All lines from the one with "calcium gallium nitride" through the final line of the records below must be written out exactly, with no other text.

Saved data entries
........
Crystal & Space group & Case & Theory & Remark & ΔE_sub [eV] \\
\hline
Ba2Pd6BAs & R-3m & substitutional P impurity at the B site (P_B), 1 in 4 & DFT-PBEsol & - & -1.11 \\
Co3Ni & P6_3/mmc & substitutional Pt impurity at the Ni site (Pt_Ni), 1 in 6 & DFT-HSE06 & doubtful: it includes the strain energy of another functional's geometry & -0.77 \\
Nb2AsP & C2 & Si substituting for P (site 2 of 2), 1 in 9 & DFT-r2SCAN & - & 1.59 \\
WRu12 & Im-3 & substitutional Au impurity at the Ru site (Au_Ru), 1 in 24 & mBEEF & doubtful: it includes the strain energy of another functional's geometry & 0.44 \\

Simulation summary

r²SCAN gives ScZrZnCd [I4/mmm] a calculated density of 6.493 g/cc, a mean NN distance of 2.948 Å, a lattice parameter a of 4.747 Å, a c-axis length of 14.25 Å and an average of the 14 shortest interatomic distances from the Sc site of 3.149 Å. r²SCAN predicts that BaTiAs2 [P6_3/mmc] has a calculated density of 5.642 g/cc, a mean NN distance of 2.800 Å, a lattice parameter a of 3.963 Å, a c-axis length of 14.50 Å and an average of the 6 shortest interatomic distances from the Ti site of 2.659 Å. r²SCAN gives RuGe [P6/mmm] a calculated density of 8.714 g/cc, a mean NN distance of 2.543 Å, a lattice parameter a of 5.392 Å, a c-axis length of 3.944 Å and an average of the 10 shortest interatomic distances from the Ru site of 2.623 Å. HSE predicts that Be2AgGaSe4 [I-42m] has a calculated density of 5.111 g/cc, a mean NN distance of 2.333 Å, a lattice parameter a of 5.497 Å, a c-axis length of 11.00 Å and an average of the 4 shortest interatomic distances from the Ag site of 2.577 Å. r²SCAN gives BaPdCdGa [R3m] a calculated density of 6.667 g/cc, a mean NN distance of 2.877 Å, a lattice parameter a of 4.553 Å, a c-axis length of 17.73 Å and an average of the 6 shortest interatomic distances from the Cd site of 2.824 Å. r2SCAN+D3(BJ) gives arsenic [R-3m] a calculated density of 4.268 g/cc, a mean NN distance of 2.434 Å, a lattice parameter a of 8.481 Å, a c-axis length of 11.23 Å and an average of the 3 shortest interatomic distances from the As site of 2.434 Å. In the lab, As (trigonal, R-3m) shows a density of 5.7 g/cm³ (298 K). HSE predicts that Li2SrCaAs2 [P-3m1] has a calculated density of 3.651 g/cc, a mean NN distance of 2.766 Å, a lattice parameter a of 4.429 Å, a c-axis length of 7.802 Å and an average of the 3 shortest interatomic distances from the As site of 2.561 Å. HSE predicts that RbN3 [R-3m] has a calculated density of 2.202 g/cc, a mean NN distance of 1.640 Å, a lattice parameter a of 4.479 Å, a c-axis length of 16.60 Å and an average of the 6 shortest interatomic distances from the Rb site of 3.037 Å. Experiment gives RbN3 (I4/mcm) a density of 2.79 g/cm³. HSE gives KNCO [R3m] a calculated density of 1.650 g/cc, a mean NN distance of 1.602 Å, a lattice parameter a of 4.201 Å, a c-axis length of 16.02 Å and an average of the 6 shortest interatomic distances from the K site of 2.835 Å. r²SCAN gives NaCu3O2 [P2] a calculated density of 4.768 g/cc, a mean NN distance of 1.880 Å, a lattice parameter a of 4.250 Å, a lattice parameter b of 4.424 Å, a c-axis length of 9.181 Å and a lattice angle β of the conventional cell of 97.54 °. r²SCAN predicts that MgAg3B [P63/mmc] has a calculated density of 7.606 g/cc, a mean NN distance of 2.387 Å, a lattice parameter a of 6.354 Å, a c-axis length of 4.479 Å and an average of the 2 shortest interatomic distances from the Ag site of 2.303 Å. GGA-PBEsol gives Au3Sn2In [P-6m2] a calculated density of 11.96 g/cc, a mean NN distance of 2.888 Å, a lattice parameter a of 3.264 Å, a c-axis length of 14.19 Å and an average of the 12 shortest interatomic distances from the Sn site of 3.208 Å. r²SCAN gives CsMgAuSeS [C2/m] a calculated density of 5.348 g/cc, a mean NN distance of 2.649 Å, a lattice parameter a of 14.43 Å, a lattice parameter b of 6.514 Å, a c-axis length of 6.147 Å and a lattice angle β of the conventional cell of 90.35 °. GGA-PBEsol predicts that RbScS2 [R-3m] has a calculated density of 3.435 g/cc, a mean NN distance of 2.754 Å, a lattice parameter a of 3.807 Å, a c-axis length of 22.48 Å and an average of the 6 shortest interatomic distances from the Sc site of 2.597 Å. In the lab, it shows a = 3.83 Å (single crystal, single-crystal X-ray diffraction). r²SCAN gives ScAl2GaN4 [Pmm2] a calculated density of 4.020 g/cc, a mean NN distance of 1.933 Å, a lattice parameter a of 3.195 Å, a lattice parameter b of 6.406 Å, a c-axis length of 4.535 Å and an average of the 4 shortest interatomic distances from the Sc site of 2.070 Å. r²SCAN predicts that LaMgZn2 [Amm2] has a calculated density of 5.202 g/cc, a mean NN distance of 2.764 Å, a lattice parameter a of 4.454 Å, a lattice parameter b of 3.830 Å, a c-axis length of 11.00 Å and an average of the 7 shortest interatomic distances from the La site of 3.115 Å. r²SCAN gives Ti2PtSi2 [P4/mbm] a calculated density of 7.844 g/cc, a mean NN distance of 2.449 Å, a lattice parameter a of 6.196 Å, a c-axis length of 3.827 Å and an average of the 4 shortest interatomic distances from the Pt site of 2.422 Å. r²SCAN predicts that CaB2HfO6 [R-3c] has a calculated density of 4.922 g/cc, a mean NN distance of 1.549 Å, a lattice parameter a of 4.902 Å, a c-axis length of 32.71 Å and an average of the 6 shortest interatomic distances from the Ca site of 2.408 Å. r²SCAN predicts that Ca2OS [R-3m] has a calculated density of 2.926 g/cc, a mean NN distance of 2.575 Å, a lattice parameter a of 3.701 Å, a c-axis length of 18.40 Å and an average of the 6 shortest interatomic distances from the Ca site of 2.635 Å. r²SCAN predicts that Ag4S5O [C2] has a calculated density of 5.174 g/cc, a mean NN distance of 2.276 Å, a lattice parameter a of 11.73 Å, a lattice parameter b of 4.484 Å, a c-axis length of 9.392 Å and a lattice angle β of the conventional cell of 127.9 °. HSE predicts that Mg3HgSe2Te2 [R3m] has a calculated density of 4.693 g/cc, a mean NN distance of 2.662 Å, a lattice parameter a of 4.420 Å, a c-axis length of 43.08 Å and an average of the 4 shortest interatomic distances from the Hg site of 2.791 Å. r²SCAN predicts that VFe2ZnN [P4/mmm] (remark: not the ground state) has a calculated density of 7.045 g/cc, a mean NN distance of 2.069 Å, a lattice parameter a of 3.787 Å, a c-axis length of 3.978 Å and an average of the 2 shortest interatomic distances from the V site of 1.989 Å. r²SCAN gives Co4In3Ge [Pmmm] a calculated density of 9.487 g/cc, a mean NN distance of 2.555 Å, a lattice parameter a of 3.054 Å, a lattice parameter b of 4.325 Å, a c-axis length of 8.651 Å and an average distance between In and its 14 nearest neighbours of 2.850 Å. r²SCAN gives LaZn2Al2 [P4/mmm] a calculated density of 5.433 g/cc, a mean NN distance of 2.681 Å, a lattice parameter a of 4.197 Å, a c-axis length of 5.615 Å and an average of the 16 shortest interatomic distances from the La site of 3.360 Å. r²SCAN gives VFe3 [I4/mmm] (remark: doubtful) a calculated density of 7.441 g/cc, a mean NN distance of 2.443 Å, a lattice parameter a of 3.454 Å, a c-axis length of 8.172 Å and an average of the 12 shortest interatomic distances from the Fe site of 2.598 Å. r²SCAN gives Sc2As [P-62m] a calculated density of 4.583 g/cc, a mean NN distance of 2.792 Å, a lattice parameter a of 7.318 Å, a c-axis length of 3.862 Å and a mean first-shell distance at the Sc site of 3.069 Å. r²SCAN gives TaNb5N6 [P-62m] a calculated density of 9.481 g/cc, a mean NN distance of 2.201 Å, a lattice parameter a of 5.138 Å, a c-axis length of 5.588 Å, an average distance between Nb and its 6 nearest neighbours of 2.214 Å and an average distance between Ta and its 6 nearest neighbours of 2.193 Å. GGA-PBEsol predicts that NbPd6Ga [P4/mmm] has a calculated density of 11.34 g/cc, a mean NN distance of 2.737 Å, a lattice parameter a of 3.890 Å, a c-axis length of 7.757 Å and an average of the 12 shortest interatomic distances from the Pd site of 2.748 Å. r²SCAN gives Ti6Nb3NiPd2 [Cmmm] a calculated density of 7.218 g/cc, a mean NN distance of 2.721 Å, a lattice parameter a of 4.478 Å, a lattice parameter b of 13.43 Å, a c-axis length of 6.407 Å and an average distance between Pd and its 8 nearest neighbours of 2.740 Å. GGA-PBEsol predicts that Ta2CrMn2Co [C2/m] has a calculated density of 12.68 g/cc, a mean NN distance of 2.478 Å, a lattice parameter a of 8.039 Å, a lattice parameter b of 4.716 Å, a c-axis length of 4.805 Å and a lattice angle β of the conventional cell of 123.1 °. GGA-PBEsol gives Ca3Hg2Ga [P4/mmm] a calculated density of 6.543 g/cc, a mean NN distance of 3.180 Å, a lattice parameter a of 3.698 Å, a c-axis length of 10.97 Å and an average of the 8 shortest interatomic distances from the Hg site of 3.207 Å. r²SCAN predicts that Ca2SiAl [Cmcm] has a calculated density of 2.414 g/cc, a mean NN distance of 2.889 Å, a lattice parameter a of 9.001 Å, a lattice parameter b of 7.628 Å, a c-axis length of 5.418 Å and an average of the 2 shortest interatomic distances from the Si site of 2.695 Å.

Calculated properties

At the r2SCAN level, Ga$_5$AsSb$_4$ [R3m] (remark: doubtful) shows a density of states within about 0.2 eV of the Fermi level of 0.020 states/eV per atom.
At the PBE level, NaY$_2$ScS$_4$ [C2/m] (uniaxially strained by +3% along [010], zero transverse strain) (remark: doubtful: the average over energy may be far from the value at the Fermi level itself, and can even change the other way) shows a density of states within about 0.2 eV of the Fermi level of 0.370 states/eV per atom.
At the WC level, Zr$_2$VNb$_2$N$_5$ [R3m] (remark: doubtful) shows a density of states within about 0.2 eV of the Fermi level of 0.531 states/eV per atom.
At the PBEsol level, TiRu [Pm-3m] (in the TiFe lattice) shows a density of states within about 0.2 eV of the Fermi level of 0.262 states/eV per atom and a mean Fermi velocity of 7.956 10⁵ m/s.
According to r2SCAN, W$_3$Nb$_3$PtAg [Pmmm] has a density of states within about 0.2 eV of the Fermi level of 0.921 states/eV per atom, a shear modulus (Hill average) of 57.71 GPa, a Young's modulus (Hill average) of 160.0 GPa, a Poisson's ratio (Hill average) of 0.386, a longitudinal speed of sound in a polycrystal of 4.701 km/s and a transverse speed of sound in a polycrystal of 2.023 km/s.
At the PBE level, Au2GePSb [Amm2] shows a density of states within about 0.2 eV of the Fermi level of 0.388 states/eV per atom.
At the LDA (VWN) level, HgSnSe$_2$ [R-3m] shows a density of states within about 0.2 eV of the Fermi level of 0.410 states/eV per atom and a mean Fermi velocity of 6.552 10⁵ m/s.
At the PBEsol level, AgAsSe$_2$ [R-3m] shows a density of states within about 0.2 eV of the Fermi level of 0.167 states/eV per atom and a mean Fermi velocity of 5.280 10⁵ m/s.
At the PBEsol level, In$_2$TeSe [P4/mmm] (remark: doubtful: the k-mesh, or the interpolation on it, may be too coarse) shows a density of states within about 0.2 eV of the Fermi level of 0.495 states/eV per atom and a mean Fermi velocity of 7.043 10⁵ m/s.
At the PBEsol level, LaVO3 [R-3c] (+1.5% shear strain between [11-20] and [1-100]) shows a density of states within about 0.2 eV of the Fermi level of 0.562 states/eV per atom, a spin polarisation near the Fermi level of 94.11 % and a largest spin moment on one atom of 1.713 μB. Measurements on unstrained LaVO3 (phase not stated) find an ordered moment of 1.3 μB (for V, C-type antiferromagnetic phase, approximate).
According to r2SCAN+rVV10, L12 PdAu$_3$ (remark: doubtful) has a density of states within about 0.2 eV of the Fermi level of 0.294 states/eV per atom.
According to WC+SOC, Pd$_5$AuSn$_2$ [Amm2] (at 4 GPa) has a density of states within about 0.2 eV of the Fermi level of 0.362 states/eV per atom.
At the r2SCAN level, Ni$_3$CuIn$_2$ [P-6m2] (at 12 GPa) shows a density of states within about 0.2 eV of the Fermi level of 0.465 states/eV per atom.
At the PBEsol level, AlAg [C2/m] (-0.5% biaxial strain in the (100) plane) shows a density of states within about 0.2 eV of the Fermi level of 0.368 states/eV per atom and a mean Fermi velocity of 9.311 10⁵ m/s.
At the PBEsol level, In$_3$Al$_2$AsSb$_4$ [R3m] (remark: doubtful) shows a density of states within about 0.2 eV of the Fermi level of 0.030 states/eV per atom.
According to PW91, Ni$_2$AuSn [Cmcm] has a density of states within about 0.2 eV of the Fermi level of 0.524 states/eV per atom.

Calculated properties

compound, space group, case, functional, result
lanthanum aluminum silicide (LaAlSi), I41md, (105) facet, DFT (r2SCAN), specific surface energy 1.2 J/m^2
ordered Hf0.875Zr0.125O2, P1, -, DFT (r2SCAN), ion-clamped dielectric constant (r²SCAN) 4.74
intermetallic HfTa3Ga2 (101), Fmm2, -, DFT (r2SCAN), specific surface energy 2.4 J/m^2
Ba2CuGe2O7, P-421m, -, hybrid DFT (HSE06), theoretical band gap 3.9 eV
CdIn2SiAs4, I-4, -, r2SCAN+rVV10, total magnetic moment per atom 0.0 μB per atom
calcium gallium nitride (Ca3Ga2N4), C2/c, -, "the study of doping limits (r2SCAN, against HSE06's band edges)", n-type pinning energy below the CBM 0.76 eV; p-type doping limit relative to the valence band maximum 0.37 eV
intermetallic SrLa4Pt4 (100), Pnma, slab: large, RPBE, H adsorption energy (RPBE) -0.65 eV; RPBE adsorption energy of CO -1.681 eV; ΔE_H* − ΔE_CO* from RPBE 1.03 eV
CdAlSbSe, R3m, -, G0W0@r2SCAN, theoretical Eg^G₀W₀ 1.49 eV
........
#### [Response area]
calcium gallium nitride (Ca3Ga2N4), C2/c, -, "the study of doping limits (r2SCAN, against HSE06's band edges)", n-type pinning energy below the CBM 0.76 eV; p-type doping limit relative to the valence band maximum 0.37 eV
intermetallic SrLa4Pt4 (100), Pnma, slab: large, RPBE, H adsorption energy (RPBE) -0.65 eV; RPBE adsorption energy of CO -1.681 eV; ΔE_H* − ΔE_CO* from RPBE 1.03 eV
CdAlSbSe, R3m, -, G0W0@r2SCAN, theoretical Eg^G₀W₀ 1.49 eV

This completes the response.